Columbia International Affairs Online: Working Papers

CIAO DATE: 10/2013

The value of power, the power of values: a call for an EU Grand Strategy

Sven Biscop (ed.)

October 2009

European Centre for Minority Issues

Abstract

In its 2003 European Security Strategy (ESS), the EU has a grand strategy, embracing all instruments and resources at the disposal of the Union and the Member States, but a partial one. The ESS tells us how to do things – in a preventive, holistic and multilateral way – but it is much vaguer on what to do: what are the concrete objectives and priorities of the EU as a global actor? The recent debate about the ESS, resulting in the 2008 Report about the Implementation of the European Security Strategy, failed to answer this question. Offering little in terms of recommendations for the future, the Report creates an impression of unfinished business, which the EU can ill afford now that the Lisbon Treaty will change the institutional set-up of its foreign and security policy, NATO has launched a strategic debate of its own to which an EU contribution is essential, and the EU risks being overshadowed by the much more purposive emerging powers or BRICs. Regardless of one’s initial opinion about its opportunity, a fully-fledged strategic review is now in order, with the aim of completing the ESS. The first rule of strategy-making is to know thyself. Which values and interests should our grand strategy safeguard? Europe has in fact a very distinctive social model, combining democracy, the market economy and strong government intervention. Preserving and strengthening this internal social contract between the EU and its citizens, guaranteeing them security, economic prosperity, political freedom and social well-being, is the fundamental objective of the EU, both internally and as a global actor.
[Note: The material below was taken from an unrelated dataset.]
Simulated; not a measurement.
{"material": "LaScO₃/La₀.₅Bi₀.₅LuO₃ on LaScO₃(001)", "family": "junctions of perovskite oxides", "design": {"substrate": "LaScO3", "face": "001", "first": "LaScO3", "second": "La0.5Bi0.5LuO3"}, "junction": "LaScO₃/La₀.₅Bi₀.₅LuO₃ on LaScO₃(001)", "structure": "perovskite", "substrate": "LaScO₃", "face": "(001)", "method": {"program": "dft", "version": "0.2.0 for most permittivities and relaxations of superlattices", "settings": "PAW at 520 eV. Each layer is relaxed in r²SCAN as a strained bulk crystal. Its band edges are those of a dielectric-dependent hybrid, which is PBE0 with its share of exact exchange set once to the inverse of the layer's electronic permittivity in r²SCAN. r²SCAN adds the shifts from a finer k-mesh and from spin–orbit coupling. The potentials at the atoms of an r²SCAN superlattice line up the two layers, whose middles are held while the interfaces relax, and the barriers are the mean of its two interfaces'."}, "check_against_measurements": {"summary": "The barrier for holes was compared with five measured junctions (Schafranek et al., 2011; Treske et al., 2015; Baniecki et al., 2017; Kim et al., 2019; Hoffmann et al., 2026), which are too few for a verdict. Two of the five are photoemission values that their authors think 0.3 and 0.4 eV too small, and two more junctions were left out since laboratories disagree. Its mean error was 0.58 eV in a value, more than the measured values' mean size of 0.34 eV, and 0.43 eV in a change between two junctions, which beats predicting no change (0.73 eV) only through one of the five. Two barriers calculated as 1.1 eV were measured as 0.16 and 0.30 eV, and one calculated as −0.54 eV as 0.15 eV. HSE06, which hadn't been chosen beforehand, did better on the same five, with 0.37 eV in a value and 0.16 eV in a change. The barrier for electrons did worse than predicting no change, with a mean error of 1.2 eV on six junctions, whose values were derived from valence offsets and gaps, or from tunnelling fits that their authors call underestimates (Kim et al., 2017 and 2019; Cho et al., 2021). Alloys and the gaps are unchecked.", "properties": {"barrier for holes": {"bar": "missed, with too few cases, an error in a change of 0.43 eV, against a bar of 0.35 and 0.73 for predicting no change, and an error in a value of 0.58 eV, against a bar of 0.17", "least_change_taken_as_resolved": "0.75 eV"}}, "failed": {"barrier for electrons": "an error in a change of 0.83 eV, against a bar of 0.13 and 0.27 for predicting no change"}}, "warnings": "An alloy is one small ordered cell, the interfaces are undoped, and the atoms don't vibrate. Whether a layer could be grown, or would relax its strain, separate or take another structure, is untested. Each bulk layer keeps a centre of inversion, so a ferroelectric is calculated unpolarised. The superlattice's free planes can polarise. In five junctions with a titanate, barring their moves in the plane changed the r²SCAN line-up by up to 0.05 eV. Relaxed in the DFT code's r²SCAN, eleven alloys' lattice constants lay from 0.1% below to 0.8% above the interpolated ones, so an alloy's strains can be out by that much. Two B cations in equal amounts are in rock-salt order, whose 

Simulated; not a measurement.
{"material": "amorphous ZrO₂", "defect": "interstitial Mg", "method": "These results are calculated by density functional theory, in the hybrid HSE06 unless a key names another functional. The film is modelled by 6 periodic cells, with no surface, which were chosen from 12 for a low energy and a wide gap. First the learned potential PET-MAD-S 1.6 quenched them from the melt at about 70 K/ps, with springs to keep hot anions from pairing. r²SCAN then aged each by keeping whichever of over 100 local disturbances lowered it, and r²SCAN+rVV10 relaxed it to zero stress. Plain r²SCAN then relaxed its atoms once more. Each site is a random hollow of a cell. The film only relaxes about the defect, and isn't melted or annealed with it, so an impurity that was there during growth may be bonded otherwise. The search can move the defect by a bond or more, and to another place at each charge. Our plane-wave PAW DFT code relaxed each charge at fixed volume and spin, first in r²SCAN (500 eV) from distorted starts and from the neighbouring charges' structures, and then in HSE06 (450 eV) from the best of those, at Γ. Spin–orbit coupling and zero-point motion are left out. Charged cells have Kumagai and Oba's correction, and vertical levels that of Gake et al., both in our own code, with the film's dielectric constants from perturbation theory in r²SCAN, at Γ in one to three of its cells.", "known_error": "In our tests, mostly on vacancies, H and main-group guests in oxides and nitrides, a site's thermodynamic level in HSE06 moved by 0.05 eV in VASP at the same structures (root mean square), by 0.2 in a cell four times as large, and by 0.2 with 60% more starts, which moved a mean of six sites by 0.1. Most hardly moved, and a few by 1 eV or more. Those starts moved HSE06's vertical levels by 0.4 eV, and formation energies in both HSE06 and r²SCAN by 0.2, apart from two sites in Si₃N₄. Where we compared them, HSE06's gaps of such cells lay from about 1.5 eV under measured ones (SiO₂ and AlN) to about 1 over (Nb₂O₅), so whether a level near an edge is in a real film's gap isn't settled.", "check_against_measurements": "In HSE06, eleven vertical levels in amorphous oxides were 0.9 eV from measured absorption, photoemission and detrapping energies (root mean square), which misses our bar of 0.6, though an absorption also has the attraction that these leave out. The error in a change was 1.2 eV, against 2.1 for predicting none. HSE06's thermodynamic levels in two silicate glasses failed against redox potentials in melts: under 80% of pairs were in order, and changes were worse than predicting none. A melt compensates each charge and these cells don't, and the errors follow the defect's charge, by about 1 eV for each unit.", "definitions": "A level is the Fermi level at which two relaxed charges are equal in energy, whatever barrier lies between them. A vertical level keeps the atoms of its first charge, and has no attraction between electron and hole. Each method's edges are its own highest filled and lowest empty levels of the same cell with nothing added. They can be tail states, and they and the film's own traps can lie on the miscoordinated atoms that a fast quench leaves. U is the level at which a charge gains an electron less that at which it loses one. It is given only at sites where every carrier is on or beside the defect, and the spin on the Mg changes in both steps with no bond between anions made or broken, so its mean needn't be the difference of the mean levels. A carrier counts as spread if under about half of it lies in a sphere of 15 atoms' volume. So small a cell can't hold a shallow, hydrogen-like state. A state with no unpaired electron is spin-restricted. Each method has its own state of each charge, which is the lowest that it found, except that one with a spread carrier has to be 0.7 eV lower to count, and one with a carrier trapped elsewhere 0.5 eV. Charges that weren't tried can be lower, as the film itself can trap further carriers. A bond is any contact within 0.45 Å of the covalent radii's sum that no third atom bridges at over 80°. Formation energies have the Fermi level at the method's own valence edge, and exchange atoms with hcp Mg. They leave out what the glass itself gained, where undoing the defect shows a gain. If the Mg held all the change, its formal valence would be the charge.", "charges_tried": ["+2", "+1", "0"], "sites": 6, "levels": [{"charges": "+2/+1", "above_valence_edge_in_hse06_ev": {"mean": 4.36, "standard_deviation": 0.2, "sites": 6}, "below_conduction_edge_in_hse06_ev": {"mean": 0.85, "standard_deviation": 0.15, "sites": 6}, "above_valence_edge_by_site_in_hse06_ev": [4.59, 4.31, 4.38, 4.06, 4.55, 4.26], "above_valence_edge_where_all_carriers_are_on_or_beside_the_defect_in_hse06_ev": {"mean": 4.06, "sites": 1}, "above_valence_edge_in_r2scan_ev": {"mean": 3.5, "standard_deviation": 0.16, "sites": 6}, "notes_on_hse06": ["At 5 of the 6 sites a carrier lies mainly on the film's atoms beyond the defect's first neighbours at charge +1, in a trap that the film has anyway or that the defect made."]}, {"charges": "+1/0", "above_valence_edge_in_hse06_ev": {"mean": 4.57, "standard_deviation": 0.17, "sites": 6}, "below_conduction_edge_in_hse06_ev": {"mean": 0.64, "standard_deviation": 0.19, "sites": 6}, "above_valence_edge_by_site_in_hse06_ev": [4.83, 4.52, 4.43, 4.54, 4.7, 4.39], "above_valence_edge_where_all_carriers_are_on_or_beside_the_defect_in_hse06_ev": {"mean": 4.54, "sites": 1}, "above_valence_edge_in_r2scan_ev": {"mean": 3.74, "standard_deviation": 0.12, "sites": 6}, "notes_on_hse06": ["At 5 of the 6 sites a carrier lies mainly on the film's atoms beyond the defect's first neighbours at charge +1 and 0, in a trap that the film has anyway or that the defect made."]}], "vertical_levels": [{"from_charge": "+1", "to_charge": "+2", "above_valence_edge_in_hse06_ev": {"mean": 2.84, "sites": 1}, "below_conduction_edge_in_hse06_ev": {"mean": 2.14, "sites": 1}, "above_valence_edge_by_site_in_hse06_ev": [null, null, null, 2.84, null, null], "notes_on_hse06": ["At 5 of the 6 sites there is no value, as a carrier lay away from the defect, the orbital nearest the gap wasn't the defect's, the changed state wasn't found on it, or a calculation failed. The mean leaves such sites out."]}, {"from_charge": "0", "to_charge": "+1", "above_valence_edge_in_hse06_ev": {"mean": 3.68, "sites": 1}, "below_conduction_edge_in_hse06_ev": {"mean": 1.3, "sites": 1}, "above_valence_edge_by_site_in_hse06_ev": [null, null, null, 3.68, null, null], "notes_on_hse06": ["At 5 of the 6 sites there is no value, as a carrier lay away from the defect, the orbital nearest the gap wasn't the defect's, the changed state wasn't found on it, or a calculation failed. The mean leaves such sites out."]}], "u_by_charge_in_hse06_ev": {"+1": {"mean": 0.48, "sites": 1}}, "states_in_hse06": [{"charge": "+2", "sites_where_it_is_the_lowest_of_the_charges_tried_somewhere_in_the_gap": 6, "sites_by_unpaired_electrons": {"0": 6}, "bonds_of_the_added_Mg": {"O": {"mean_number": 5.3, "mean_length_angstrom": 2.06}}, "formation_energy_in_r2scan_ev": {"mean": -6.55, "standard_deviation": 0.63, "sites": 6}}, {"charge": "+1", "sites_by_where_its_carriers_lie": {"some trapped elsewhere in the film": 5, "on or beside the defect": 1}, "sites_where_it_is_the_lowest_of_the_charges_tried_somewhere_in_the_gap": 6, "sites_by_unpaired_electrons": {"1": 6}, "sites_by_element_with_most_spin": {"Zr": 6}, "the_guests_spin_and_bonds_are_of": "the 1 of these sites with no carrier elsewhere", "spin_on_the_added_Mg_where_the_state_has_unpaired_electrons": {"mean": 0.22, "sites": 1}, "bonds_of_the_added_Mg": {"O": {"mean_number": 4.0, "mean_length_angstrom": 2.03}, "Zr": {"mean_number": 1.0, "mean_length_angstrom": 2.88}}, "formation_energy_in_r2scan_ev": {"mean": -3.05, "standard_deviation": 0.62, "sites": 6}}, {"charge": "0", "sites_by_where_its_carriers_lie": {"some trapped elsewhere in the film": 5, "on or beside the defect": 1}, "sites_where_it_is_the_lowest_of_the_charges_tried_somewhere_in_the_gap": 6, "sites_by_unpaired_electrons": {"0": 4, "2": 2}, "sites_by_element_with_most_spin": {"Zr": 2}, "the_guests_spin_and_bonds_are_of": "the 1 of these sites with no carrier elsewhere", "bonds_of_the_added_Mg": {"O": {"mean_number": 4.0, "mean_length_angstrom": 2.08}, "Zr": {"mean_number": 1.0, "mean_length_angstrom": 2.83}}, "formation_energy_in_r2scan_ev": {"mean": 0.69, "standard_deviation": 0.69, "sites": 6}}], "film": {"cells": 6, "atoms_in_a_cell": {"O": 72, "Zr": 36}, "atoms_of_all_its_cells_by_number_of_bonds_in_r2scan": {"O": {"2": 12, "3": 262, "4": 156, "5": 2}, "Zr": {"5": 6, "6": 79, "7": 109, "8": 21, "9": 1}}, "density_in_r2scan_rvv10_g_per_cm3": 5.51, "static_dielectric_constant_in_r2scan": 21.55, "electronic_dielectric_constant_in_r2scan": 4.72, "gap_in_hse06_ev": 5.21, "gap_in_r2scan_ev": 4.05, "cells_found_to_trap_one_hole_stably_with_nothing_added_in_hse06": "6 of 6", "level_of_that_hole_above_valence_edge_in_hse06_ev": {"mean": 0.97, "standard_deviation": 0.06, "sites": 6}, "cells_found_to_trap_one_electron_stably_with_nothing_added_in_hse06": "6 of 6", "level_of_that_electron_above_valence_edge_in_hse06_ev": {"mean": 4.61, "standard_deviation": 0.12, "sites": 6}}, "run_times": ["a batch of r²SCAN relaxations in our DFT code, 89 runs (108 to 109 atoms): 10 to 727 s each on 16 vCPUs (AMD EPYC).", "a batch of HSE06 relaxations in our DFT code, 33 runs (108 to 109 atoms): 42 to 521 s each on 16 vCPUs (AMD EPYC).", "a batch of HSE06 single points in our DFT code (109 atoms): 102 s on 16 vCPUs (AMD EPYC)."]}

The conditions that have to be fulfilled to allow that constitute the EU’s vital interests: defence against any military threat to the territory of the Union; open lines of communication and trade (in physical as well as in cyber space); a secure supply of energy and other vital natural resources; a clean environment; manageable migration flows; the maintenance of international law and universally agreed rights; and autonomy of EU decision-making.